REQUIRED ACTION
What is needed is an exact copy of all the lines below.

===== DATA EXCERPT

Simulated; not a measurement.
{"formula": "CmHAt2", "space_group": "P6_3/mmc", "property": "magnetic ground state among collinear orders", "method": {"name": "r²SCAN+rVV10", "program": "dft", "known_error": "On compounds of Ce, Yb and the actinides in our tests, it told rightly whether a magnet has a net moment or is an antiferromagnet in 29 of 41, and gave moments to 30 of 43 that have no magnetic order."}, "notes": ["The moments are spins alone, and a site's is that within a sphere whose radius is about 0.4 of its atom's shortest bond.", "The values with spin–orbit coupling rest on a further run, with no atom moved and the spins started along c. All the others leave it out.", "Nearly all the compounds of At and Cm from which the hull is built are copies of like elements' compounds, so a missing competing phase is likelier than usual.", "Spin–orbit coupling, left out unless a result names it, is strong in At. In our r²SCAN tests it raised four astatides' formation energies by 0.2 eV per At atom, lowered KAtF₄'s by as much, and narrowed the astatides' gaps by up to 0.9 eV.", "The gap in r²SCAN+rVV10 is typically 20 to 30% too narrow, by our tests.", "With spin–orbit coupling a gap in r²SCAN+rVV10 is usually too narrow, so it needn't be nearer the real one than the gap without.", "The nearest spins form triangles, whose three spins can't all be opposed. So a non-collinear order, which this search leaves out, may be lower."], "caution": "Some of these results are doubtful; see the notes after them.", "structure": {"cell": {"a": 4.112, "c": 15.984}, "sites": [["Cm", "2b", 0, 0, 0.25], ["H", "2c", "1/3", "2/3", 0.25], ["At", "4f", "1/3", "2/3", 0.61]], "relaxed_in": "r²SCAN+rVV10", "starting_structure": "a guess, made by putting other elements into another crystal's structure, with its cell estimated from like compounds, by learned potentials and a fit to DFT's volumes"}, "values": {"magnetic_order": "antiferromagnetic", "kind_of_order_is_decided_in_this_method": true, "net_moment_μB_per_formula_unit": 0.0, "site_moments_μB": {"Cm": [6.44, -6.44]}, "with_spin_orbit": {"sizes_of_spin_moments_μB": {"Cm": 6.26}}, "without_it_on_the_same_k_points": {"sizes_of_spin_moments_μB": {"Cm": 6.44}}, "list_of_orders": [{"order": "the ground state's order (spins opposed in 2/3 of the Cm–Cm pairs at 4.11 Å, 1/3 at 7.13 Å and all at 7.99 Å)", "energy_meV_per_magnetic_atom": -3.9}, {"order": "spins opposed in 2/3 of the Cm–Cm pairs at 4.11 Å, 2/3 at 7.13 Å and half at 7.99 Å", "energy_meV_per_magnetic_atom": -3.6}, {"order": "spins opposed in 2/3 of the Cm–Cm pairs at 4.11 Å, 2/3 at 7.13 Å and all at 7.99 Å", "energy_meV_per_magnetic_atom": -3.6}, {"order": "spins opposed in 2/3 of the Cm–Cm pairs at 4.11 Å, 2/3 at 7.13 Å and none at 7.99 Å", "energy_meV_per_magnetic_atom": -3.6}, {"order": "parallel spins", "energy_meV_per_magnetic_atom": 0}]}, "ground_state": {"method": "r²SCAN+rVV10", "program": "dft", "energy_above_hull_meV_per_atom": 0}, "notes_on_the_results": {"notes": ["By their coarse meshes of k-points, the list's energies can be several meV off.", "Spins are opposed in 2/3 of the Cm–Cm pairs at 4.11 Å.", "This is the lowest state found from seven collinear starts. The list's distances and energies, per Cm, are from rougher runs with fewer k-points, on the structure relaxed from parallel spins. With the two compared states relaxed and with the full k-points, this state lies 3.8 meV per Cm below parallel spins. The list leaves out further states, from −0.2 up.", "The ground state's band edges weren't searched for again with spin–orbit coupling, so its gap with that may be too wide."]}}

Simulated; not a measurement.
{"formula": "Rb2KNi2F7", "space_group": "I4/mmm", "property": "band gap", "method": {"name": "HSE06, without phonons or spin–orbit coupling", "program": "dft", "known_error": "In our tests on 44 magnetic insulators of 3d metals, HSE06 missed the measured gap, mostly an edge of absorption, by 0.7 eV on average, and was usually too wide."}, "notes": ["Whether the gap is direct is judged in the zone of the magnetic cell, which is twice as large as the crystal's primitive cell and folds its bands.", "Excitations within a partly filled d shell can absorb light far below this gap.", "The remaining notes are on the crystal's structure and ground state.", "r²SCAN+U can choose the wrong magnetic order, or give one to a crystal that really has none."], "values": {"band_gap_eV": 6.26, "gap_type": "indirect, but nearly direct", "least_direct_gap_eV": 6.29, "sizes_of_the_largest_moments_within_atomic_spheres_μB": {"Ni": 1.75}}, "structure": {"cell": {"a": 4.057, "c": 21.719}, "sites": [["Rb", "4e", 0, 0, 0.184], ["K", "2a", 0, 0, 0], ["Ni", "4e", 0, 0, 0.4075], ["F", "2b", 0, 0, 0.5], ["F", "4e", 0, 0, 0.3154], ["F", "8g", 0, 0.5, 0.0908]], "relaxed_in": "r²SCAN+U (U = 2.4 eV on Ni)", "starting_structure": "a calculated one from the Alexandria database"}, "ground_state": {"method": "r²SCAN+U", "program": "dft", "energy_above_hull_meV_per_atom": 0, "band_gap_eV": 5.15, "magnetic_order": "antiferromagnetic"}, "run_times": {"this_property": ["HSE06 single point with band energies (24 atoms, 20 k-points, bands at 4 k-points, spin-polarised): 78 s on 16 vCPUs (Intel Xeon)."]}}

==========

RESPONSE FOR THIS EXERCISE
Simulated; not a measurement.
{"formula": "CmHAt2", "space_group": "P6_3/mmc", "property": "magnetic ground state among collinear orders", "method": {"name": "r²SCAN+rVV10", "program": "dft", "known_error": "On compounds of Ce, Yb and the actinides in our tests, it told rightly whether a magnet has a net moment or is an antiferromagnet in 29 of 41, and gave moments to 30 of 43 that have no magnetic order."}, "notes": ["The moments are spins alone, and a site's is that within a sphere whose radius is about 0.4 of its atom's shortest bond.", "The values with spin–orbit coupling rest on a further run, with no atom moved and the spins started along c. All the others leave it out.", "Nearly all the compounds of At and Cm from which the hull is built are copies of like elements' compounds, so a missing competing phase is likelier than usual.", "Spin–orbit coupling, left out unless a result names it, is strong in At. In our r²SCAN tests it raised four astatides' formation energies by 0.2 eV per At atom, lowered KAtF₄'s by as much, and narrowed the astatides' gaps by up to 0.9 eV.", "The gap in r²SCAN+rVV10 is typically 20 to 30% too narrow, by our tests.", "With spin–orbit coupling a gap in r²SCAN+rVV10 is usually too narrow, so it needn't be nearer the real one than the gap without.", "The nearest spins form triangles, whose three spins can't all be opposed. So a non-collinear order, which this search leaves out, may be lower."], "caution": "Some of these results are doubtful; see the notes after them.", "structure": {"cell": {"a": 4.112, "c": 15.984}, "sites": [["Cm", "2b", 0, 0, 0.25], ["H", "2c", "1/3", "2/3", 0.25], ["At", "4f", "1/3", "2/3", 0.61]], "relaxed_in": "r²SCAN+rVV10", "starting_structure": "a guess, made by putting other elements into another crystal's structure, with its cell estimated from like compounds, by learned potentials and a fit to DFT's volumes"}, "values": {"magnetic_order": "antiferromagnetic", "kind_of_order_is_decided_in_this_method": true, "net_moment_μB_per_formula_unit": 0.0, "site_moments_μB": {"Cm": [6.44, -6.44]}, "with_spin_orbit": {"sizes_of_spin_moments_μB": {"Cm": 6.26}}, "without_it_on_the_same_k_points": {"sizes_of_spin_moments_μB": {"Cm": 6.44}}, "list_of_orders": [{"order": "the ground state's order (spins opposed in 2/3 of the Cm–Cm pairs at 4.11 Å, 1/3 at 7.13 Å and all at 7.99 Å)", "energy_meV_per_magnetic_atom": -3.9}, {"order": "spins opposed in 2/3 of the Cm–Cm pairs at 4.11 Å, 2/3 at 7.13 Å and half at 7.99 Å", "energy_meV_per_magnetic_atom": -3.6}, {"order": "spins opposed in 2/3 of the Cm–Cm pairs at 4.11 Å, 2/3 at 7.13 Å and all at 7.99 Å", "energy_meV_per_magnetic_atom": -3.6}, {"order": "spins opposed in 2/3 of the Cm–Cm pairs at 4.11 Å, 2/3 at 7.13 Å and none at 7.99 Å", "energy_meV_per_magnetic_atom": -3.6}, {"order": "parallel spins", "energy_meV_per_magnetic_atom": 0}]}, "ground_state": {"method": "r²SCAN+rVV10", "program": "dft", "energy_above_hull_meV_per_atom": 0}, "notes_on_the_results": {"notes": ["By their coarse meshes of k-points, the list's energies can be several meV off.", "Spins are opposed in 2/3 of the Cm–Cm pairs at 4.11 Å.", "This is the lowest state found from seven collinear starts. The list's distances and energies, per Cm, are from rougher runs with fewer k-points, on the structure relaxed from parallel spins. With the two compared states relaxed and with the full k-points, this state lies 3.8 meV per Cm below parallel spins. The list leaves out further states, from −0.2 up.", "The ground state's band edges weren't searched for again with spin–orbit coupling, so its gap with that may be too wide."]}}

Simulated; not a measurement.
{"formula": "Rb2KNi2F7", "space_group": "I4/mmm", "property": "band gap", "method": {"name": "HSE06, without phonons or spin–orbit coupling", "program": "dft", "known_error": "In our tests on 44 magnetic insulators of 3d metals, HSE06 missed the measured gap, mostly an edge of absorption, by 0.7 eV on average, and was usually too wide."}, "notes": ["Whether the gap is direct is judged in the zone of the magnetic cell, which is twice as large as the crystal's primitive cell and folds its bands.", "Excitations within a partly filled d shell can absorb light far below this gap.", "The remaining notes are on the crystal's structure and ground state.", "r²SCAN+U can choose the wrong magnetic order, or give one to a crystal that really has none."], "values": {"band_gap_eV": 6.26, "gap_type": "indirect, but nearly direct", "least_direct_gap_eV": 6.29, "sizes_of_the_largest_moments_within_atomic_spheres_μB": {"Ni": 1.75}}, "structure": {"cell": {"a": 4.057, "c": 21.719}, "sites": [["Rb", "4e", 0, 0, 0.184], ["K", "2a", 0, 0, 0], ["Ni", "4e", 0, 0, 0.4075], ["F", "2b", 0, 0, 0.5], ["F", "4e", 0, 0, 0.3154], ["F", "8g", 0, 0.5, 0.0908]], "relaxed_in": "r²SCAN+U (U = 2.4 eV on Ni)", "starting_structure": "a calculated one from the Alexandria database"}, "ground_state": {"method": "r²SCAN+U", "program": "dft", "energy_above_hull_meV_per_atom": 0, "band_gap_eV": 5.15, "magnetic_order": "antiferromagnetic"}, "run_times": {"this_property": ["HSE06 single point with band energies (24 atoms, 20 k-points, bands at 4 k-points, spin-polarised): 78 s on 16 vCPUs (Intel Xeon)."]}}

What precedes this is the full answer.